Entry #654234, added on 06-12-09 @ 2:38 pm EDT Entry Access Restriction: None.
| June 12--700 Words | Entry #654234 |
Convenience store tales continued:
I worked the midnight shift at one store. I loved it! All the interesting people are out in the night. I love the night. It feels mysterious. I was usually busyish until about two in the morning, sometimes three. Then it would die off. I loved that part too. It was like the night was mine while the world was sleeping. I could get my work done at my own pace and sometime stand outside and just enjoy the quiet that accompanies early morning.
One night, it had been especially quiet. We had had an ice storm and not many were braving the dangerous driving surfaces. It had been dead all night. I was grateful for a customer just to break up the monotony. About four, a man who I didn't know came in. He had walked, he said and needed the phone. I pointed out the inside pay phone as well as the outside one. He chose the outside phone. I should have had red flags going up right then. What kind of person would choose to go out in the bitter cold to use the phone when there was one inside where it was warm?
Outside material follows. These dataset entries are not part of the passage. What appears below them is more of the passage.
Rough figures, taken from calculations and perturbed at random.

The value we adopt for the approximate r2SCAN meta-GGA association energy (C_O (q = -2) + H_i (q = +1) ⇌ (C_O-H_i) (q = -1), positive means attraction) of a complex of a H interstitial and a C atom occupying an O lattice site in baddeleyite (ZrO2) is 1.58 eV.
If you need the association energy (As_C (q = +1) + Ge_C (q = 0) ⇌ (As_C-Ge_C) (q = +1), positive means attraction) for a complex of a substitutional Ge atom and a substitutional As atom in cubic diamond (C), approximate HSE06 hybrid DFT gives -2.1 eV.
The approximate HSE06 hybrid DFT value of the trap depth Ec − Et (2−/3−) for a complex of a Zr vacancy and a W atom occupying a Hf lattice site in HfZrO4 (Pc, compositionally ordered alloy) (remark: a level of W_Hf–v_Zr may be missing) is 1.72 eV.
The table lists the approximate r²SCAN+rVV10 with HSE06 band edges Ec(BP) - Ec(NiF2) for BP(110) on NiF2(100) as -1.29 eV.
Approximate HSE06 hybrid DFT metastable trap depth Ec − Et (−/2−) for a complex of a Lu atom occupying a Hf lattice site and an In atom occupying a Hf lattice site in monoclinic HfO2: about 4.6 eV.
Turning to interstitial Ni diffusion in YF3 (Pnma, orthorhombic, q = +2, unpaired electrons: 2), the approximate r2SCAN meta-GGA upper-bound estimate of the three-dimensional migration energy barrier amounts to 2.3 eV.
In the case of Ca on Zr's site next to La on Zr's site in monoclinic ZrO2 (P21/c) (remark: the host may rearrange around Ca_Zr–La_Zr(0); the host may rearrange around Ca_Zr(0)), the association energy (neutral pair from neutral constituents, positive means attraction) from approximate HSE06 hybrid DFT is about 0.43 eV.
Estimates for ideal, clean interfaces

ML-estimated r2SCAN+rVV10 gives P21/c As2Se3(010) on R-3m RbYS2(10-14) a work of separation of 0.37 J/m².
ML-estimated r2SCAN+rVV10 gives Pb(001) on a Ta₃N₅(011) substrate (remark: this method failed its lab check) a work of separation of 0.71 J/m².
ML-estimated r2SCAN+rVV10 gives Fm-3m PtIn2(111) on P43212 Cu2S(102) (remark: this method failed a lab check: work of separation) a work of separation of 1.07 J/m².
ML-estimated r2SCAN+rVV10 predicts that P21/m TaSe3(001) on Fm-3m SrF2(111) (remark: this method failed a lab check: work of separation) has a work of separation of 0.24 J/m².
ML-estimated r2SCAN+rVV10 predicts that CuAu(101) on an anatase-structured TiO₂(101) substrate (remark: this method failed a lab check: a work of adhesion's change between two substrates) has a work of separation of 0.65 J/m².
ML-estimated r2SCAN+rVV10 predicts that a film of Cmcm ZrSi(111) on P3̄m1 BaMg₂P₂(101̄1) (remark: this method failed a lab check: work of separation) has a work of separation of 1.04 J/m².
ML-estimated r2SCAN+rVV10 gives a film of Fm3̄m LaH₂(111) on Pbcn W₂C(101) a work of separation of 2.81 J/m².
ML-estimated r2SCAN+rVV10 gives a film of P6/mmm AlB₂(0001) on Cmcm ZrGe₂(010) a work of separation of 3.27 J/m².
ML-estimated r2SCAN+rVV10 gives a film of I4/mcm Cr₅B₃(001) on Pm3̄m SrTiO₃(110) (remark: this method failed a lab check: work of separation) a work of separation of 2.64 J/m².
ML-estimated r2SCAN+rVV10 predicts that a film of Cmcm NiB(111) on F4̄3m ZnSe(110) (remark: this method failed a lab check: work of separation) has a work of separation of 0.64 J/m².
ML-estimated r2SCAN+rVV10 predicts that a film of P2₁/c LaTaO₄(100) on Cmc2₁ Bi₂SiO₅(110) has a work of separation of 1.63 J/m².
ML-estimated r2SCAN+rVV10 gives a film of P6₃/mmc Os(0001) on Fd3̄m LuIr₂(111) a work of separation of 5.32 J/m².
ML-estimated r2SCAN+rVV10 gives a film of P6₃/mmc AlTi₄N₃(0001) on Pm3̄n Nb₃Au(110) a work of separation of 4.47 J/m².
ML-estimated r2SCAN+rVV10 gives Pd(111) on a zinc blende-structured SiC(110) substrate (remark: this method failed its lab check) a work of separation of 3.8 J/m².
ML-estimated r2SCAN+rVV10 gives a film of Fm3̄m Co₂MnSi(111) on I4/mcm Hf₂Ge(112) a work of separation of 4.11 J/m².
ML-estimated r2SCAN+rVV10 predicts that Pbca HfO2(001) on Pcca BiGaO3(100) has a work of separation of 1.78 J/m².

Anyway, he came back in and talked for about thirty minutes then asked whether we had a public restroom. We did and he left to make use of it.
He had barely closed the door behind him when two men entered the store. Both were Hispanic, both in white trench coats, one with a mustache. That's all I can tell you about them. Well that and they had a gun. It was a small caliber six shooter. The one with the pistol came behind the counter and demanded money in a thick accent. He shoved the gun in my ribs and repeated his demand. I told them there was someone in the restroom. They couldn't understand. They wanted the register that we usually used opened. The problem was, it was broken and I couldn't open it. I tried to tell him the money was in the other register. He just kept demanding I open the one, and he pulled the trigger, once, twice, three, four times. The gun didn't go off.
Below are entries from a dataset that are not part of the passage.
Estimates for ideal, clean interfaces

Within ML-predicted r²SCAN+rVV10, a hexagonal Ru2B3(10-11)/fcc Cu(111) stack is found to have a work of separation of 3.68 J/m².

Within ML-predicted r²SCAN+rVV10, a hexagonal Sr(0001)/orthorhombic Pd2B(010) stack is found to have a work of separation of 2.3 J/m².

Within ML-predicted r²SCAN+rVV10, an α-Al(110)/L12 ScRh3(110) stack is found to have a work of separation of 6 J/m².

Y(0001) on top of Ti-ended 211 MAX-structured Ti2AlN(0001) was studied in ML-predicted r²SCAN+rVV10 (remark: this method has passed no lab check, and failed one on pairs that react), where its work of separation equals 3.31 J/m².

a cubic TiC(100)/cubic ZnGa2O4(100) stack was studied in ML-predicted r²SCAN+rVV10 (remark: this method failed a lab check: work of separation), where its work of separation equals 1.49 J/m².

R-3m Ca2PI(10-14) on I-4 ZnIn2Te4(001) was studied in ML-predicted r²SCAN+rVV10, where its work of separation equals 0.77 J/m².

I4/mmm MoSi2(001) on I4/m Ti4O5(001) was studied in ML-predicted r²SCAN+rVV10, where its work of separation equals 2.34 J/m².

Within ML-predicted r²SCAN+rVV10, Fm-3m RbI(110) on Fd-3m C(110) is found to have a work of separation of 0.36 J/m².

a NaCl-type TbTe(100)/cubic ZnGa2O4(100) stack was studied in ML-predicted r²SCAN+rVV10 (remark: this method failed a lab check: work of separation), where its work of separation equals 2.24 J/m².

Within ML-predicted r²SCAN+rVV10, a cubic LuPd(111)/monoclinic AsS2(100) stack (remark: this method failed a lab check: work of separation) is found to have a work of separation of 3.82 J/m².

Within ML-predicted r²SCAN+rVV10, a bcc Cs(110)/pyrochlore La2Zr2O7(110) stack (remark: this method failed a lab check: work of separation) is found to have a work of separation of 0.34 J/m².

Within ML-predicted r²SCAN+rVV10, Pm-3m Sc3InN(100) on P-3m1 SrMg2N2(0001) (remark: this method failed a lab check: work of separation) is found to have a work of separation of 1.59 J/m².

By this time, I had one or two chances to find out if the gun was loaded or not. A car pulled up outside. In broken English, the man with the gun told me, "Don't call the cops. Don't tell anyone." And they left.
A man emerged from the car and walked in the door and I lost it. I started crying and begged him not to leave that I had just been robbed. He tells me, "Lady, I'm just on my way to work!"
To call the sheriff's department, I had to come out from behind the counter and use the inside pay phone. Nice set up, huh? The dispatcher stayed on the line while I waited for the town's police chief to show up. It turned out that the only deputy working deep nights was off in a ditch somewhere north in the county. The chief decides he needs to be in complete uniform (the dispatcher woke him up at home) so it took him about thirty minutes to show. Of course, the robbers are long gone by now. He took my statement, the one of the guy in the bathroom and the customer who came in and left. My boss came in while this was going on, my shift was over and she came to relieve me. She asked what happened and if they got anything. The district manager had the same concerns. No one asked if I was okay.
My theory on the whole thing is that the guy in the bathroom was in on it. He used the outside phone to call them. Someone had taught them just enough English to communicate their desire for the money. And, I believe, the gun was a prop. I think it was empty. I thought I recognized one of the men months later when he came into the same store. He kinda got a deer in the headlight look and left promptly.
I refused to work anymore midnight shifts after that.